I have recently been spending a decent amount of time working on my turn and river strategies. It is somewhat easy to play in a relatively straightforward manner and not do anything horribly wrong, but if you want to succeed at the highest levels, you simply must be willing to make what may appear like an optimistic bluff from time to time, often when you find yourself with one of the worst hands in your range or when you block the nuts. On one of my recent poker trips outside of America, I made a point to play a bunch of online tournaments take as many turn and river spots that I could. Here is one of them:
On day two of a $100 buy-in event that started with 20,000 players, with blinds at 2,000/4,000 with a 400 ante, the action folded around to a somewhat loose, aggressive player in the cutoff who raised to 8,000 out of his 165,000 stack. I defended my big blind with Ac-6s. When facing a min-raise, you need to defend with a wide range if you don’t want to allow your opponents constantly steal your blinds. I defend with many hands that are much worse than A-6.
The flop came 9c-8h-6h.
I checked, my opponent bet 8,000 into the 21,600 pot and I called.
I do not think raising has much merit because when my opponent calls, he will have either made hands that crush me or draws that have plenty of equity. With my marginal made hand from out of position, my goal is to get to the showdown as cheaply as possible. Folding would be too tight, even though I could easily be in bad shape.

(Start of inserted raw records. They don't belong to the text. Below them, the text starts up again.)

{"compound": "rhombohedral YB", "space_group": "No. 166", "method": "r²SCAN+D4", "density [g/cm^3]": 4.85, "energy above the lowest-energy combination of other phases [meV atom⁻¹]": 67, "total DOS at the Fermi energy [per eV per atom]": 0.83}
{"compound": "monoclinic Ga14TcSiN16", "space_group": "No. 8", "method": "r²SCAN", "shear elastic modulus [GPa]": 104, "modulus of elasticity in tension [GPa]": 265}
{"compound": "Al4CO4", "space_group": "Cmc21", "method": "r²SCAN", "formation enthalpy [eV atom⁻¹]": -2.49, "experimental value": "formation enthalpy -2303 kJ/mol (powder, 298.15 K, vapour pressure measurements)"}
{"compound": "Zr5TiMo12O47Se", "space_group": "P1", "method": "HSE06", "theoretical min. direct gap [eV]": 2.30, "theoretical Eg (with SOC) [eV]": 2.26}
{"compound": "rhombohedral AlV2O4", "space_group": "No. 160", "method": "r²SCAN", "shear elastic modulus [GPa]": 88, "modulus of elasticity in tension [GPa]": 231}
{"compound": "CaUO4", "space_group": "Cmmm", "method": "r²SCAN", "density [g/cm^3]": 6.41, "energy above the lowest-energy combination of other phases [meV atom⁻¹]": 70, "cohesive energy [eV atom⁻¹]": 6.56, "experimental value": "CaUO4 (R-3m): density 7.45 g/cm³"}
{"compound": "monoclinic NbV5C3", "space_group": "No. 12", "method": "r²SCAN", "V/N [Å3/atom]": 11.6}
{"compound": "tetragonal Ti4MoB2HTe", "space_group": "No. 127", "method": "r²SCAN", "magnetic moment per atom [μB per atom]": 0.00}
{"compound": "Pd2InAl", "space_group": "P4/mmm", "method": "r²SCAN", "formation enthalpy [eV atom⁻¹]": -0.72}
{"compound": "orthorhombic Rb2Zn6O7", "space_group": "No. 58", "method": "HSE06", "theoretical energy band gap [eV]": 2.62}
{"compound": "orthorhombic vanadium monosulfide", "space_group": "No. 63", "method": "r²SCAN", "density [g/cm^3]": 4.32, "energy above the lowest-energy combination of other phases [meV atom⁻¹]": 62, "cohesive energy [eV atom⁻¹]": 5.07, "experimental value": "VS (phase not stated): density 4.89 g/cm³"}
{"compound": "rhombohedral MgInTe2", "space_group": "No. 166", "method": "r²SCAN+rVV10", "magnetic moment per atom [μB per atom]": 0.00}
{"compound": "FeSe", "space_group": "I-4m2", "method": "r²SCAN+rVV10", "shear elastic modulus [GPa]": 17, "modulus of elasticity in tension [GPa]": 46}
{"compound": "tetragonal BaCoGa6(102) surface", "space_group": "No. 123", "system": "no spin", "method": "PBEsol", "E_vac − EF [eV]": 3.96}
{"compound": "tetragonal Rh3GaTe", "space_group": "No. 129", "method": "r²SCAN", "density [g/cm^3]": 10.21, "energy above the lowest-energy combination of other phases [meV atom⁻¹]": 60, "cohesive energy [eV atom⁻¹]": 4.66, "total DOS at the Fermi energy [per eV per atom]": 0.41}
{"compound": "Er3Zn4Si4", "space_group": "Fmm2", "method": "r²SCAN", "V/N [Å3/atom]": 18.6}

The turn was the (9c-8h-6h)-3c.
I checked, my opponent bet 28,800 out of his 153,000 remaining stack into the 37,400 pot and I called.
I could certainly fold on the turn, but given my opponent’s loose, aggressive tendencies, I am fine seeing the river. I fully planned to fold to an additional bet if I failed to improve. You must be careful to structure your ranges such that you do not fold too many of your holdings on any individual street. In this spot, folding this specific bottom pair would be a bit too weak against all but the tightest, most straightforward opponents.

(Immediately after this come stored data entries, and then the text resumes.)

Simulation summary

NiGaCr₄S₈ [F4̄3m] was studied in r2SCAN and PBEsol+U (remark: signs depend on the cell's orientation), where its piezoelectric stress coefficient (e14) equals 0.03 C/m².
Within r2SCAN, La₂N₂S [C2/c] is found to have a rms displacement along one axis at 0 K (La) of 0.034 Å, a rms displacement along one axis at 0 K (N) of 0.059 Å and a rms displacement along one axis at 0 K (S) of 0.051 Å.
Y₃Si₆N₁₁ [P4bm] was studied in r2SCAN (remark: without LO-TO splitting), where its highest zone-center phonon equals 1193 cm-1.
Within r2SCAN, B27 TiSi is found to have a resistivity at 300 K (a) of 21 μΩ cm, a resistivity at 300 K (b) of 20 μΩ cm and a resistivity at 300 K (c) of 21 μΩ cm. As measured, it has a resistivity of 60 μΩ cm (300 K).
La₃MnInS₇ [P6₃] (for T = 300 K) was studied in r2SCAN, where its lattice thermal conductivity (a) equals 1.1 W/(m K), its lattice thermal conductivity (b) equals 1.1 W/(m K) and its lattice thermal conductivity (c) equals 1.8 W/(m K).
Within HSE06, ZnBe₂Te₃ [Cc] is found to have an electronic permittivity of 7.01, a refractive index of 2.65, a birefringence of 0.015, a reflectance below the gap of 0.204 and an electronic polarisability of 23.4 Å³ per formula unit.
Ca₅Co₂Sc₂O₁₂ [C2] was studied in r2SCAN+U and HSE06 (remark: signs depend on the cell's orientation), where its piezoelectric stress coefficient (e34) equals 0.11 C/m² and its piezoelectric stress coefficient (e36) equals -0.05 C/m².
Within r2SCAN+U, MgCoMn₃O₈ [C2/m] (remark: has imaginary modes; without LO-TO splitting) is found to have a highest zone-center phonon of 628 cm-1.
Within r2SCAN, TiCoBi [F-43m] is found to have a highest phonon frequency of 299 cm-1, a highest longitudinal phonon frequency at gamma of 299 cm-1, a mean phonon frequency of 183 cm-1, a Debye temperature of the mean phonon frequency of 351 K, a widest phonon gap of 55 cm-1 and a zero point energy of 34.1 meV/atom.
Cu₂FeSiSe₄ [I4̄2m] was studied in r2SCAN and PBEsol+U, where its largest longitudinal e equals 0.04 C/m², its largest longitudinal d equals 0.6 pC/N, its largest shear d equals 2.5 pC/N, its size of hydrostatic d equals 0.0 pC/N, its largest longitudinal g equals 5.6 mV m/N and its largest thickness coupling k2 equals 0.0 %.
KV(HPO3)2 [Cmc21] was studied in r2SCAN+U, where its calculated least direct gap equals 1.28 eV.
Ca₂CrNbO₆ [P2₁/c] (for T = 600 K) was studied in r2SCAN+U, where its frequency below which heat is carried in 100 nm grains (50%) equals 96 cm-1 and its frequency below which heat is carried in 100 nm grains (90%) equals 309 cm-1.
CuAsTeO₆ [P3̄1c] was studied in r2SCAN, where its vibrational free energy (50 K) equals 69 meV/atom, its vibrational free energy (100 K) equals 67 meV/atom, its vibrational free energy (200 K) equals 57 meV/atom, its vibrational free energy (298 K) equals 40 meV/atom, its vibrational free energy (600 K) equals -47 meV/atom and its vibrational free energy (1000 K) equals -216 meV/atom.
TiPd4Al5 [P4/mmm] was studied in r2SCAN, where its mean on site force constant (Ti) equals 139 N/m, its mean on site force constant (Pd) equals 91 N/m and its mean on site force constant (Al) equals 113 N/m.
Hole-type charge carriers in chalcopyrite MgSnAs₂ [I4̄2d] was studied in HSE06 + spin-orbit coupling, where its Seebeck coefficient at 900 K (doping 1e+18 per cm³) equals 656 μV/K, its Seebeck coefficient at 900 K (doping 1e+19 per cm³) equals 459 μV/K, its Seebeck coefficient at 900 K (doping 1e+20 per cm³) equals 271 μV/K and its Seebeck coefficient at 900 K (doping 1e+21 per cm³) equals 120 μV/K.
ordered Mg₀.₅Hg₀.₅SiP₂ [I4̄] was studied in r2SCAN, where its band gap's slope at 300 K equals -0.52 meV/K, its band gap's zero point shift equals -103 meV, its band gap's shift at 300 K equals -205 meV, its band gap's change from 0 to 300 K equals -102 meV and its mean electronic permittivity equals 9.70.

Calculated properties

Formula	System	Method	Remark	⁷¹Ga quadrupole coupling constant (C_Q) [MHz]	Quadrupole asymmetry parameter η
amorphous InGaZnO4	Ga atom (bonded to 5 O; 2.91 Å from the defect) at an O vacancy holding two H (charge +2; as one H on metal and a hydroxyl; the missing O was bonded to 2 In and 1 Zn; nearest metals In at 2.0 Å, In at 2.3 Å, Zn at 2.7 Å, Ga at 3.4 Å and Ga at 3.6 Å)	r2SCAN	such values missed their lab check; a learned potential made the glass; the structure isn't a minimum in HSE06	7.7	0.33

Q: What does r²SCAN give for an O atom (bonded to 3 In and 1 Ga; to 3 In without the defect; 2.74 Å from the defect) at interstitial H (charge -1; as H on metal; nearest metals Ga at 1.8 Å, In at 1.9 Å, Ga at 2.7 Å, Zn at 3.0 Å and In at 3.1 Å) in amorphous InGaZnO₄ (remark: such values missed their lab check; a learned potential made the glass; usually not the lowest form at this charge; the sign means little, as η is near 1)?
A: The C_Q (e²qQ/h) of ¹⁷O is 3.46 MHz and the asymmetry parameter η of the electric field gradient tensor is 0.97.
Simulation summary

crystal  space group  functional  electron density-of-states effective mass [m₀]  300 K effective density of conduction-band states N$_C$ [per cm³]  energy of the next conduction band above the lowest one [eV]  effective mass of holes [m₀]  m$_{dh}$* [m₀]  effective density of states at the valence band edge at room temperature [per cm³]
Na3Ag5Cl8  R-3m  r2SCAN  0.34  4.9e+18  1.41  0.86  3.3  1.5e+20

{"compound": "trititanium aluminide (Ti3Al)", "space_group": "P63/mmc", "system": "biaxial ε∥ = -1.5%, (0001) plane", "method": "DFT (PBE)", "volume [Å^3/atom]": 16.3, "experiment": "unstrained Ti3Al (P63/mmc): volume 16.72 Å³/atom (300 K, diffraction)"}
{"compound": "ordered Sn0.1Ge0.9", "space_group": "Imm2", "method": "RPBE", "volume [Å^3/atom]": 25.8}
{"compound": "Tm3Mn4Ge4", "space_group": "Immm", "method": "DFT (PBE)", "volume [Å^3/atom]": 17.6}
{"compound": "As2CuNiSr", "space_group": "I-4m2", "system": "biaxial ε∥ = +2.25%, (110) plane", "method": "PET-OMat-S (machine-learned potential)", "volume [Å^3/atom]": 18.8}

Computed values

Compound; Symmetry; Method; Remark; Result
VRh; P4/mmm; PBEsol; -; "density of states N(E) averaged over approximately E_F ± 0.2 eV 1.079 states/eV per atom; average band velocity magnitude at E_F 4.435 10⁵ m/s"
V2Ni3; Cmcm; HSE03; -; theoretical electronic band gap 0.00 eV
MnPd₃Zn₄; P4/mmm; LDA; doubtful: it includes the strain energy of another functional's geometry; E_f -0.43 eV atom⁻¹
Co₂NiAl₂; R3m; EAM (force field); -; cell volume per atom 12.7 Å^3/atom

Simulation summary

1. Ti4Nb7Mo (I4/mmm): r2SCAN near-Fermi-level density of states (DOS, window half-width ≈ 0.4 eV) 1.519 states/eV per atom
2. orthorhombic PbCdSn$_{2}$Te$_{4}$ (Pmmm): optB88-vdW enthalpy of formation -0.3 eV/atom
3. GeSb2S2Te2 (R3m): rVV10 bulk modulus K 37 GPa
4. trigonal Ge$_{6}$S$_{5}$Se (P$\bar{3}$m1): PBEsol calculated band gap 0.0 eV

DFT results

GW (G0W0 from PBE) gives MgCdZnSe3 in P3m1 a calculated smallest direct gap of 2.005 eV. rev-vdW-DF2 gives Zr2TiS6 in C2/m a calculated smallest direct gap of 0.418 eV. DFT-HSE06 gives Pb2SnTiO6 in P4mm (initial symmetry: Cm (No. 8)) a calculated smallest direct gap of 3.494 eV. PBE0@PBE predicts that Ga2O3 in R-3 (uniaxially strained by +1.2% along [0001]) has a calculated smallest direct gap of 5.323 eV. Experimentally, unstrained Ga2O3 (β, C2/m) has a smallest direct gap of 4.9 eV (ARPES). HSE03 gives Li4SiCO6 in C2 a calculated smallest direct gap of 5.264 eV. GW (G0W0 from LDA) gives BN in P-6m2 a calculated smallest direct gap of 5.908 eV. Experimentally, BN (hexagonal layered, P63/mmc) has a smallest direct gap of 6.36 eV (film, 300 K, photocurrent excitation spectroscopy). HSE06@PBE gives Cs2AgYCl6 in Fm-3m (-1% biaxial strain in the (001) plane) a calculated smallest direct gap of 5.829 eV. HSEsol gives ThCN in C2/m a calculated smallest direct gap of 2.848 eV.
Calculated properties

formula, system, method, remark, work function of the surface without the monolayer [eV]
bare (110)-oriented molybdenum surface, "ordered monolayer of the carboxylic acid C13H26O2 (R-COOH → RCOO* + ½ H2, R = dodecyl), 2-molecule cell, 4.09 molecules/nm²", r²SCAN+rVV10 on rev-vdW-DF2 geometries, not checked against measurements, 4.77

Calculated properties

Q: What does CCSD(T)//ωB97X-D3(BJ) give for the reaction of SiBr4 with N2H4 to form SiBr3NHNH2 and HBr in the gas phase?
A: The ΔrH(298 K) is 2.4 kJ/mol.

Q: What does RPBE//PBE0-D3(BJ) give for the gas-phase reaction BH2F → BF + H2 (remark: not checked against measurements)?
A: The ΔrH(298 K) is 199.5 kJ/mol.

Q: What does ωB97M(2)//PBE0-D3(BJ) give for the gas-phase reaction Mg(NEt2)2 → MgH(NEt2) + EtN=CHMe (remark: not checked against measurements)?
A: The ΔH_rxn at 298 K is 128.3 kJ/mol.

Q: What does PBE0-D3(BJ) give for the gas-phase reaction Hf(OtBu)4 + NH3 → Hf(NH2)(OtBu)3 + tBuOH (remark: not checked against measurements)?
A: The ΔH_rxn at 298 K is 76.4 kJ/mol and the entropy of reaction, ΔS_rxn (T = 298 K, P = 1 bar) is 17 J/(mol K).

Q: What does CCSD(T)//PBE0-D3(BJ) give for the gas-phase reaction SnMe3(OEt) → SnMe3(OH) + C2H4 (remark: not checked against measurements)?
A: The ΔH_rxn at 298 K is 51.1 kJ/mol.

Task: estimate the PBE0-D3(BJ)//ωB97X-D3(BJ) result for the gas-phase reaction Ru(cyclo[CHCHCHCHN])(EtCp) + Si(NH2)4 → Ru(NHSi(NH2)3)(EtCp) + cyclo[CHCHCHCHNH] (second reactant: a molecular model of an amino group; surface modeled: silicon nitride) (remark: not checked against measurements; the new group bends back onto the metal, which a surface may not allow).
Answer: ΔrH(298 K) 102.5 kJ/mol

Task: estimate the PBE0-D3(BJ) result for the gas-phase reaction InH2(vinyl) → InH + C2H4 (remark: not checked against measurements).
Answer: ΔH_rxn at 298 K -10.7 kJ/mol and entropy of reaction, ΔS_rxn (T = 298 K, P = 1 bar) 116 J/(mol K)

Q: What does PBE0-D3(BJ)//ωB97X-D3(BJ) give for the gas-phase insertion pathway from GaF3 + SiCl2 to Ga(SiCl2F)F2?
A: The ΔrH(298 K) is -240.6 kJ/mol.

The river was the (9c-8h-6h-3c)-Qc.
I checked and my opponent bet 44,000 out of his 124,400 remaining stack into the 95,000 pot.
I was unsure what to make of my opponent’s bet size. Of course, he could easily have a nut hand such as a flush, straight, or set. He could also value bet with all over pairs and top pairs. However, given I have the nut flush blocker (it is impossible for my opponent to have the nut flush when I have the Ace of clubs in my hand) and a 6 (making it more difficult for my opponent to have two-pair or a set) I decided to turn my weak bottom pair into a bluff, hoping to make my opponent fold his one-pair and perhaps some of his two-pair hands.
After some deliberation, I went all-in for 80,400 more. My opponent thought for about a minute before mucking, awarding me a sizable pot.
I continued making somewhat aggressive plays until I lost a big all-in coin flip at the end of day two, leaving me with only 10 big blinds with 27 players remaining. I eventually petered out in 18th place, cashing for roughly $5,500. All in all, it was a lot of fun!